The long run-up gives England and Wales the chance to recce New Zealand well in advance, and both have been invited to play the Maori next summer. Needless to say, England will be obliged to have a chat with their clubs first. The current schedule has Martin Johnson's men facing Australia in Perth and Sydney on 12 and 19 June, with a midweek match beforehand in each city, and the Maori hoping to host them in New Zealand on 22 or 23 June. "From a development point of view, having a bigger squad on effectively a senior tour, we'd like to do it," said Rob Andrew, the RFU's elite rugby director. "We're working through issues with Premier Rugby – how many players we have to take, player welfare, the five-day rule – and Australia and New Zealand to achieve it." Wales, unusually, will host South Africa in Cardiff on 5 June, before heading Down Under to face the Maori followed by two Tests with the All Blacks.
England revert to plan A
Andrew went stony silent in a recent media conference when asked whether there was any point to the targets set for England in the RFU's eight-year strategic plan to 2015-16. But what are the targets? "It is considered to be a realistic, although challenging, objective to win the World Cup in 2011 and 2015, with no worse than a semi-final place in both," says the plan, available on the RFU website, "...[and] to win the Six Nations' Championship four times including the Grand Slam twice." The previous plan set the same objectives for 2005 to 2013 and though a last-four appearance in New Zealand in 2011 would fulfil the World Cup element, England would need to win the Six Nations for the next four years to hit the mark.
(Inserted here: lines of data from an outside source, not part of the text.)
Estimates from a network trained on simulations for materials that may not exist (not calculations):

ML-r2SCAN+rVV10 with HSE06 band edges run on Ag2HgGeTe2S2 (space group C2), Sb_Ge (remark: further charges may be stable) finished: acceptor ionization energy (0/-1) = 0.8 eV
ML-r2SCAN with HSE06 band edges run on Mg2CdZnS4 (space group I-42m), As_S (remark: further charges may be stable) finished: acceptor ionization energy (0/-1) = 1.7 eV
ML-DD-RSH-CAM run on Ge2SiO6 (space group C2/c), Al_Si (remark: further charges may be stable) finished: acceptor ionization energy (0/-1) = 3.7 eV
ML-HSE06 run on Mg2GeO4 (space group Pmn21), O vacancy (remark: further charges may be stable) finished: acceptor ionization energy (0/-1) = 5.3 eV
ML-r2SCAN+rVV10 with HSE06 band edges run on Ag2CdGeTeSe3 (space group Cm), Li on Cd's site (remark: further charges may be stable) finished: acceptor ionization energy (0/-1) = 0.1 eV
ML-HSE06 run on KScO2 (space group R-3m), K_Sc (remark: further charges may be stable) finished: acceptor ionization energy (0/-1) = 0.8 eV
ML-r2SCAN with HSE06 band edges run on AgGeSiP3 (space group Cm), Sb_Ge (remark: further charges may be stable) finished: acceptor ionization energy (0/-1) = 0.0 eV
ML-DD-RSH-CAM run on NaPt2S3 (space group R-3m), N on S's site (remark: further charges may be stable) finished: acceptor ionization energy (0/-1) = 1.6 eV
ML-HSE06 run on Ca3LaAs3 (space group R3c), Ir on Ca's site (remark: further charges may be stable) finished: acceptor ionization energy (0/-1) = 0.6 eV
ML-DD-RSH-CAM run on Ge2TeSe (space group R3m), substitutional vanadium impurity at the germanium site (remark: further charges may be stable) finished: acceptor ionization energy (0/-1) = 0.2 eV
ML-HSE06 run on BaCu2S2 (space group Pnma), Rb on Ba's site (remark: further charges may be stable) finished: acceptor ionization energy (0/-1) = 0.0 eV
ML-HSE06 run on niobium trisulfide (space group P21/c), Br_S (remark: further charges may be stable) finished: acceptor ionization energy (0/-1) = 0.7 eV
ML-r2SCAN+rVV10 with HSE06 band edges run on MgCdTe2 (space group Cm), Cr on Mg's site (remark: further charges may be stable) finished: acceptor ionization energy (0/-1) = 1.7 eV
ML-r2SCAN with HSE06 band edges run on CuMn2S3 (space group Ibam), V_S (remark: further charges may be stable) finished: acceptor ionization energy (0/-1) = 1.8 eV
ML-r2SCAN with HSE06 band edges run on potassium metaphosphate (space group P21/c), N_O (remark: further charges may be stable) finished: acceptor ionization energy (0/-1) = 2.7 eV
ML-r2SCAN+rVV10 with HSE06 band edges run on K2ThCl8 (space group C2/m), Sn_Th (remark: further charges may be stable) finished: acceptor ionization energy (0/-1) = 3.1 eV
- glassy Si$_{0.62}$Zn$_{0.26}$Al$_{0.12}$O$_{1.68}$: ML-r2SCAN+rVV10 (remark: a learned potential made the glass) mass density 2.90 g/cm^3
- glassy Al$_{0.64}$Hf$_{0.18}$La$_{0.18}$O$_{1.59}$: ML-r2SCAN+rVV10 (remark: a learned potential made the glass) mass density 5.18 g/cm^3
- amorphous Si91Mo9 oxide: ML-r2SCAN+rVV10 (remark: a learned potential made the glass) mass density 2.46 g/cm^3
- glassy Si$_{0.51}$Al$_{0.3}$Hf$_{0.19}$O$_{1.85}$: ML-r2SCAN+rVV10 (remark: a learned potential made the glass) mass density 3.78 g/cm^3
- glassy Pb$_{0.44}$Al$_{0.34}$Sr$_{0.22}$O$_{1.17}$: ML-r2SCAN+rVV10 (remark: a learned potential made the glass) mass density 6.08 g/cm^3
- melt-quenched amorphous Fe$_{0.82}$Zr$_{0.05}$Si$_{0.05}$B$_{0.08}$: ML-DFT (r2SCAN) (remark: a learned potential made the glass) mass density 7.31 g/cm^3
- glassy As$_{0.04}$Se$_{0.96}$: ML-r2SCAN+rVV10 (remark: a learned potential made the glass) mass density 4.19 g/cm^3
- glassy Ti$_{0.69}$Hf$_{0.23}$Nb$_{0.08}$O$_{2.04}$: ML-r2SCAN+rVV10 (remark: a learned potential made the glass) mass density 5.36 g/cm^3
- amorphous Al24Te50S26: ML-r2SCAN+rVV10 (remark: a learned potential made the glass) mass density 4.41 g/cm^3
- glassy Sc$_{0.65}$Sr$_{0.22}$Zr$_{0.13}$O$_{1.455}$: ML-r2SCAN+rVV10 (remark: a learned potential made the glass) mass density 4.22 g/cm^3
- amorphous Si71Cu16Ca13 oxynitride with 32% N: ML-r2SCAN+rVV10 (remark: a learned potential made the glass) mass density 2.97 g/cm^3
- glassy Ni$_{0.52}$Nb$_{0.04}$B$_{0.44}$: ML-DFT (r2SCAN) (remark: a learned potential made the glass) mass density 7.43 g/cm^3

orthorhombic Bi2 Ga3 O14 Sc3 (#58) / ML-HSE06 with spin-orbit coupling where it matters, over all directions / electron effective mass m*: 0.45 m0
rhombohedral Bi2 Sr3 (#167) / ML-r2SCAN+rVV10 / predicted Eg: 0.63 eV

compound & space group & theory & states at the Fermi level [per eV per atom] \\
\hline
Cr2In5Si6Ni4Sn4Ir2 & R3m, No. 160 & ML-r²SCAN & 0.28 \\
Y6GaP2 & P21/c, No. 14 & ML-r2SCAN+rVV10 & 0.53 \\
Hf2MnCuSn2 & P3m1, No. 156 & ML-r²SCAN & 0.40 \\
Ru2MoIn & P4/mmm, No. 123 & ML-r²SCAN & 0.7 \\
Sn2Rh3Ir3 & Pm & ML-r²SCAN & 0.69 \\
La2Pt4ZnGa & P-3m1 & ML-r²SCAN & 0.39 \\
Al3Zn4Rh2Au9 & I4mm, No. 107 & ML-r²SCAN & 0.32 \\
La4MgZn & Im-3m & ML-r²SCAN & 1.1 \\
Sc2Ni6P5 & I4/mmm & ML-r²SCAN & 0.44 \\
Nd3Sn3Ga & Cmcm & ML-r²SCAN & 0.49 \\
LaRh2Ge3 & I4/mmm, No. 139 & ML-r²SCAN & 0.51 \\
Mn2V6Co9B14 & Immm, No. 71 & ML-r²SCAN & 0.44 \\
V7Cr7In2 & I4/mmm, No. 139 & ML-r²SCAN & 0.71 \\
Nd2RhSn3 & P6/mmm, No. 191 & ML-r²SCAN & 0.49 \\
La2CoGaS & P4/mmm, No. 123 & ML-r2SCAN+rVV10 & 0.44 \\
Ba5VAg2 & P-4m2, No. 115 & ML-r²SCAN & 0.8 \\
Cu11Ir4S24 & I41/a, No. 88 & ML-r²SCAN & 0.43 \\
Co4Al3Sn & Pmmm, No. 47 & ML-r²SCAN & 0.26 \\
SrMgRh4 & F-43m, No. 216 & ML-r²SCAN & 1.0 \\
Ca14Sc4Ti21Ga31Si & P1, No. 1 & ML-r²SCAN & 0.43 \\
CoNi6N & R-3 & ML-r²SCAN & 0.9 \\
Ca6La5Mg7Ga7Pd12 & Cmmm, No. 65 & ML-r²SCAN & 0.54 \\
Mg4Zr3N7 & Amm2 & ML-r²SCAN & 0.22 \\
PtZn2 & I4/mmm, No. 139 & ML-r²SCAN & 0.26 \\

As for summer and autumn matches against Sanzar opposition, don't even ask...
Yet more stubble trouble
The so-called jinx of Gillette is not brand new. Four years before the collective woes of Messrs Henry, Woods and Federer, the razor merchants selected Brian O'Driscoll, Gavin Henson and Jason Robinson for a campaign to go with the Lions tour of New Zealand. Painstaking photo shoots of them shaving and moisturising ensued...followed by Robinson joining the tour two weeks late due to his wife giving birth, an "absolutely devastated" Henson being dropped from the First Test and O'Driscoll landing in a heap on a dislocated shoulder. The ads never saw the light of day.
Tiger pounces on a mouse
Richard Cockerill will kick his heels again today as Leicester Tigers go to Wasps, while his four-week ban from "match day coaching" continues. In a temporary lapse from his uplifting metamorphosis from snarling hooker to smilingly approachable director of rugby, he tore a strip off match officials during the Anglo-Welsh Cup – or "a Mickey Mouse competition with Mickey Mouse refereeing", as Cockerill described it during his red-mist moments, for which he apologised profusely.
Barbarian victors
The three winners of our Barbarians competition were Steve Curtis, Simon Corby and Jonny Cash. We hope they enjoyed their day at Twickenham yesterday and thanks to all who entered.